§ Exercise
Every record below must be returned exactly as it was received.

§ Material for this exercise
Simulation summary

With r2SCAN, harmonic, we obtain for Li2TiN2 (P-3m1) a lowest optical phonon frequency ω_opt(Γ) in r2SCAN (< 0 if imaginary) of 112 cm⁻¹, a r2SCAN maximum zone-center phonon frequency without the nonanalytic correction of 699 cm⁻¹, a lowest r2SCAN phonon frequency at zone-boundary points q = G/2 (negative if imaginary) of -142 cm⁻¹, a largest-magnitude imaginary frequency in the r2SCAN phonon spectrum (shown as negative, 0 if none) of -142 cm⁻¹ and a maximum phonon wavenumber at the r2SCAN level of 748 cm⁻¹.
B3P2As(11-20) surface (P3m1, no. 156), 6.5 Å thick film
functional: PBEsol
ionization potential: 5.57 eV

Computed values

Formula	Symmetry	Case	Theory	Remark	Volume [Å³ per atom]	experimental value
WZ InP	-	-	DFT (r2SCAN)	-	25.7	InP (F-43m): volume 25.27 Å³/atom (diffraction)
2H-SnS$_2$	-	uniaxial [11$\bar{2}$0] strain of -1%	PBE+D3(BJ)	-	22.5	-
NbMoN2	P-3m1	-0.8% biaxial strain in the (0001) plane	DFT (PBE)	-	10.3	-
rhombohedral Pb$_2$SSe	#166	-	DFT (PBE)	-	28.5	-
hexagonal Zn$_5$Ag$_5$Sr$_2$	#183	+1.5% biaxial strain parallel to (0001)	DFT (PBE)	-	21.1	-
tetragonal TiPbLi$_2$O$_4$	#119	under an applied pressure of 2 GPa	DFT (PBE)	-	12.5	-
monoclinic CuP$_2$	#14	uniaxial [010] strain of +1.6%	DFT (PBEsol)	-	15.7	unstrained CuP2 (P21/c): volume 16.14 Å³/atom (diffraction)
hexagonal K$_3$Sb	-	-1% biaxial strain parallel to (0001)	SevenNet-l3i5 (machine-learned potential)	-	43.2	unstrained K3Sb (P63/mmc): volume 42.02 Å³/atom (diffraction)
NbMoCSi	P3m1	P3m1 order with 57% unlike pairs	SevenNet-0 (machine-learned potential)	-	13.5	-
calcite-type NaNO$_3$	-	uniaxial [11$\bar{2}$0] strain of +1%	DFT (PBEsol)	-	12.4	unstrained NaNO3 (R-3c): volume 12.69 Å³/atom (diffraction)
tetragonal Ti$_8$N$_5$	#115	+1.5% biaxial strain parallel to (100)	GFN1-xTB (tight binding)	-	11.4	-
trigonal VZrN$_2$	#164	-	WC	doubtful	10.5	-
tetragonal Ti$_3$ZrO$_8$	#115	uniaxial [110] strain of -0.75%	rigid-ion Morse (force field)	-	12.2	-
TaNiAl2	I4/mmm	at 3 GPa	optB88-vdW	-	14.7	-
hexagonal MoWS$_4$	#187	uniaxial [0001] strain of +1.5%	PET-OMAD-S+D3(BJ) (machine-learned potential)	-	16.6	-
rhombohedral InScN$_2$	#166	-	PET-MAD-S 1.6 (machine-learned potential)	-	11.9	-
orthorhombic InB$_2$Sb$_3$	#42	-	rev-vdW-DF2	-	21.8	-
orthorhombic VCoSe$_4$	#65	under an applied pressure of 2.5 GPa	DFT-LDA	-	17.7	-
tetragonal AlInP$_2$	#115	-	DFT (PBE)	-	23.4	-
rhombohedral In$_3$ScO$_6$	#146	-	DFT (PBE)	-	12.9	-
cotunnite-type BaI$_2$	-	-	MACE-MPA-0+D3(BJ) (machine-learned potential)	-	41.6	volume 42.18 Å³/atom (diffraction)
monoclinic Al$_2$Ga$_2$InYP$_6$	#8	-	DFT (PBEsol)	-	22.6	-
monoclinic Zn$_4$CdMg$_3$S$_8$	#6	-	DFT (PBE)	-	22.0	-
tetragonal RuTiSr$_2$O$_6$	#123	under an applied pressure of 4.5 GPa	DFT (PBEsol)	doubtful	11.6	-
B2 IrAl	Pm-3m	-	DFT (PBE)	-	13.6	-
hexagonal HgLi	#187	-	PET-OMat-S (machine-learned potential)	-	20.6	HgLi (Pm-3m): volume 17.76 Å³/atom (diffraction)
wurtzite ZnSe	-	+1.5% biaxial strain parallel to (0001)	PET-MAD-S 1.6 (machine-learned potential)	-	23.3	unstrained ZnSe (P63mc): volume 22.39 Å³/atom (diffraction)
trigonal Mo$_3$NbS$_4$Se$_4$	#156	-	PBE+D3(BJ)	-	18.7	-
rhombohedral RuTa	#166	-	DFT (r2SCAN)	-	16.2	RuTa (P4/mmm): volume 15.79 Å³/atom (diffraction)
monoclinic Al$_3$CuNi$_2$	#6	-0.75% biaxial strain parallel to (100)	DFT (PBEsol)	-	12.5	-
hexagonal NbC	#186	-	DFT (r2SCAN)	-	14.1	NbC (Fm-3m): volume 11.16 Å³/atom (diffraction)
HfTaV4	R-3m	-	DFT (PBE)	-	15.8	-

§ Answer box
Simulation summary

With r2SCAN, harmonic, we obtain for Li2TiN2 (P-3m1) a lowest optical phonon frequency ω_opt(Γ) in r2SCAN (< 0 if imaginary) of 112 cm⁻¹, a r2SCAN maximum zone-center phonon frequency without the nonanalytic correction of 699 cm⁻¹, a lowest r2SCAN phonon frequency at zone-boundary points q = G/2 (negative if imaginary) of -142 cm⁻¹, a largest-magnitude imaginary frequency in the r2SCAN phonon spectrum (shown as negative, 0 if none) of -142 cm⁻¹ and a maximum phonon wavenumber at the r2SCAN level of 748 cm⁻¹.
B3P2As(11-20) surface (P3m1, no. 156), 6.5 Å thick film
functional: PBEsol
ionization potential: 5.57 eV

Computed values

Formula	Symmetry	Case	Theory	Remark	Volume [Å³ per atom]	experimental value
WZ InP	-	-	DFT (r2SCAN)	-	25.7	InP (F-43m): volume 25.27 Å³/atom (diffraction)
2H-SnS$_2$	-	uniaxial [11$\bar{2}$0] strain of -1%	PBE+D3(BJ)	-	22.5	-
NbMoN2	P-3m1	-0.8% biaxial strain in the (0001) plane	DFT (PBE)	-	10.3	-
rhombohedral Pb$_2$SSe	#166	-	DFT (PBE)	-	28.5	-
hexagonal Zn$_5$Ag$_5$Sr$_2$	#183	+1.5% biaxial strain parallel to (0001)	DFT (PBE)	-	21.1	-
tetragonal TiPbLi$_2$O$_4$	#119	under an applied pressure of 2 GPa	DFT (PBE)	-	12.5	-
monoclinic CuP$_2$	#14	uniaxial [010] strain of +1.6%	DFT (PBEsol)	-	15.7	unstrained CuP2 (P21/c): volume 16.14 Å³/atom (diffraction)
hexagonal K$_3$Sb	-	-1% biaxial strain parallel to (0001)	SevenNet-l3i5 (machine-learned potential)	-	43.2	unstrained K3Sb (P63/mmc): volume 42.02 Å³/atom (diffraction)
NbMoCSi	P3m1	P3m1 order with 57% unlike pairs	SevenNet-0 (machine-learned potential)	-	13.5	-
calcite-type NaNO$_3$	-	uniaxial [11$\bar{2}$0] strain of +1%	DFT (PBEsol)	-	12.4	unstrained NaNO3 (R-3c): volume 12.69 Å³/atom (diffraction)
tetragonal Ti$_8$N$_5$	#115	+1.5% biaxial strain parallel to (100)	GFN1-xTB (tight binding)	-	11.4	-
trigonal VZrN$_2$	#164	-	WC	doubtful	10.5	-
tetragonal Ti$_3$ZrO$_8$	#115	uniaxial [110] strain of -0.75%	rigid-ion Morse (force field)	-	12.2	-
TaNiAl2	I4/mmm	at 3 GPa	optB88-vdW	-	14.7	-
hexagonal MoWS$_4$	#187	uniaxial [0001] strain of +1.5%	PET-OMAD-S+D3(BJ) (machine-learned potential)	-	16.6	-
rhombohedral InScN$_2$	#166	-	PET-MAD-S 1.6 (machine-learned potential)	-	11.9	-
orthorhombic InB$_2$Sb$_3$	#42	-	rev-vdW-DF2	-	21.8	-
orthorhombic VCoSe$_4$	#65	under an applied pressure of 2.5 GPa	DFT-LDA	-	17.7	-
tetragonal AlInP$_2$	#115	-	DFT (PBE)	-	23.4	-
rhombohedral In$_3$ScO$_6$	#146	-	DFT (PBE)	-	12.9	-
cotunnite-type BaI$_2$	-	-	MACE-MPA-0+D3(BJ) (machine-learned potential)	-	41.6	volume 42.18 Å³/atom (diffraction)
monoclinic Al$_2$Ga$_2$InYP$_6$	#8	-	DFT (PBEsol)	-	22.6	-
monoclinic Zn$_4$CdMg$_3$S$_8$	#6	-	DFT (PBE)	-	22.0	-
tetragonal RuTiSr$_2$O$_6$	#123	under an applied pressure of 4.5 GPa	DFT (PBEsol)	doubtful	11.6	-
B2 IrAl	Pm-3m	-	DFT (PBE)	-	13.6	-
hexagonal HgLi	#187	-	PET-OMat-S (machine-learned potential)	-	20.6	HgLi (Pm-3m): volume 17.76 Å³/atom (diffraction)
wurtzite ZnSe	-	+1.5% biaxial strain parallel to (0001)	PET-MAD-S 1.6 (machine-learned potential)	-	23.3	unstrained ZnSe (P63mc): volume 22.39 Å³/atom (diffraction)
trigonal Mo$_3$NbS$_4$Se$_4$	#156	-	PBE+D3(BJ)	-	18.7	-
rhombohedral RuTa	#166	-	DFT (r2SCAN)	-	16.2	RuTa (P4/mmm): volume 15.79 Å³/atom (diffraction)
monoclinic Al$_3$CuNi$_2$	#6	-0.75% biaxial strain parallel to (100)	DFT (PBEsol)	-	12.5	-
hexagonal NbC	#186	-	DFT (r2SCAN)	-	14.1	NbC (Fm-3m): volume 11.16 Å³/atom (diffraction)
HfTaV4	R-3m	-	DFT (PBE)	-	15.8	-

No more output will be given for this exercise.